The teacher would help make a mailbox for each student. Sometimes it was half a paper plate stitched, glued or taped to the facing side of a whole plate, creating a slot into which the valentines were placed.

Sometimes it was a brown paper lunch sack upon which we drew pictures of hearts and flowers. And sometimes it was an empty shoe box which we decorated, cutting a hole in the lid for classmates to drop in the cards.

Everyone went to the dime store or another shop where class-size packages of valentines were sold. Then we carefully looked through the assorted cards to make sure that we didn’t give the girl we liked one that was intended for the teacher.

After putting a name on each of the little envelopes and a card inside, we carried them to school on Feb. 14. At the appointed time we went down the row of previously made mailboxes and matched cards with the names on the boxes and dropped them in.

Part of the fun was to read over each valentine after we got home to see what the cute girl on the third row said on her card and to chuckle over what our best friend said to us.

As important as those cards were – for a day or two at least – during elementary school, they soon became part of the stuff with which we could part. At some point when our moms told us to clean up things and throw away what we would never use again, the valentines found their way into the trash and out of our memories.

Did any of us keep the valentines from school? Or valentines from any time for that matter?

I know I didn’t. Except for one. And it was the most special valentine of all.

My wife and I got engaged soon after we started dating – the third weekend to be precise. And we got engaged on Valentine’s Day.

If we stop there, it sounds quite romantic. Ahh, love at first sight and a proposal on the most love-filled day of the year. But I was (and still am) anything but romantic in the way I deal with matters of the heart. It’s not that I don’t care or don’t want to impress in that way, I just don’t know how.

My idea of a marriage proposal came out as, “I want to marry you sometime.” It was in the middle of a Godzilla movie on late night TV at my parents’ house the weekend I took Mary Lou home to meet them. That it happened to be on Valentine’s Day was merely a coincidence.

When the sun rose that morning and we got ready to go to church, the woman to whom I had just become engaged walked over to me in the living room. In her hand was a large envelope. She reached out and handed it to me.

The card inside had a drawing of an obviously 1970’s young woman (short dress, purple tights, orange shoes) and the words, “Valentine – I really gotta hand it to you!”

The inside of the valentine read, “… cause I’m too shy to say it!!!” And there was that same young woman. Her visage had changed, however. Her eyes were closed, she was blushing slightly and she was holding out a small card with a heart on it and the words, “I love you!!”

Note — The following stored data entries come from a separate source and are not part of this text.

Cubic Mg2Fe21Ge6 from first principles

The starting structure is that of Ni21In2P6 (Fm-3m), with Ni replaced by Fe, P replaced by Ge, and In replaced by Mg.

Method
VASP relaxed the atoms and the lattice in PBE, with PBE PAW potentials (Mg, Fe_pv, Ge_d), a 520 eV cutoff, Gaussian smearing of 0.1 eV and 4×4×4 k-points along the computed cell's own vectors. The spins are collinear and spin–orbit coupling is left out, so no moment has an orbital part. An atom's moment is the part within a sphere round it, so the atoms' moments needn't add up to the cell's. In a test, such moments on V to Ni lay typically 0.2 to 0.4 μB from measured ordered moments.

Computing times, on virtual CPUs of a shared server
Method | k-points | Work | Runs | Total CPU time
PBE (VASP) | 4×4×4 | 1 cell of 29 atoms, relaxed | 2 | 2 h
A total includes any relaxation, mostly from another method's geometry, and further runs for band edges, spin states, other properties or references, whose cells and meshes can differ.

A machine-learned potential finds that the relaxed structure, once disturbed, distorts and gains about 75 meV per atom or more. The PBE formation energy is against the pure elements, each relaxed by the same method, and has no fitted corrections. In a test on known compounds, such values lay typically 0.05 eV per atom from measured enthalpies, and over 0.18 in one case of ten.

Structure
The crystal is cubic, Fm-3m (No. 225), with a = 11.664 Å. These and the sites are of the conventional cell, and the computed one has 29 atoms.

Element | Site | Position | Spin moment in PBE (μB)
Mg | 8c | 1/4, 1/4, 1/4 | −0.04
Fe | 32f | 0.1206, 0.1206, 0.3794 | 2.24
Fe | 48h | 0, 0.1801, 0.1801 | 2.48
Fe | 4a | 0, 0, 0 | 3.04
Ge | 24e | 0, 0, 0.2693 | −0.12

Results
Net spin moment of the 29-atom cell: PBE gives 49.05 μB
Formation energy: PBE gives 0.174 eV/atom
Volume: PBE gives 13.68 Å³ per atom

In PBE the state given has parallel spins, and no gap or one of under 0.1 eV. Its spins started with sizes of 3 μB on Fe. The crystal was relaxed from a start with parallel spins. No other order was tried, so the true one is left open. The relaxation kept the symmetry of the atoms and their starting spins. Any distortions of under 0.02 Å were then averaged out.

As the formation energy is positive, the crystal is unstable against its elements in this method.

Yes, this was the same day that we had agreed to marry. But prior to that day we had never used the “L” word. We were smitten with one another, but in the brief time we had known one another, that word had not been uttered.

Now, there it was in my hands written in a valentine that she had gotten prior to our weekend in Aiken. I was touched and still am. It is now 42 years later, and I still have that card. Of all the cards that I was given before and all that I have received since, none compares to that simple card with the wide-eyed young lady.

In a mere 18 words (I didn’t mention the “Happy Valentine’s Day” at the bottom of the inside message) she said all that I would need to know about her feelings toward me – then and now.

I had been told that I would know when the real one came along. On Feb. 14, 1971, I knew.

Happy Valentine’s Day to my one and only.

Jeff Wallace is the retired editor of the Aiken Standard.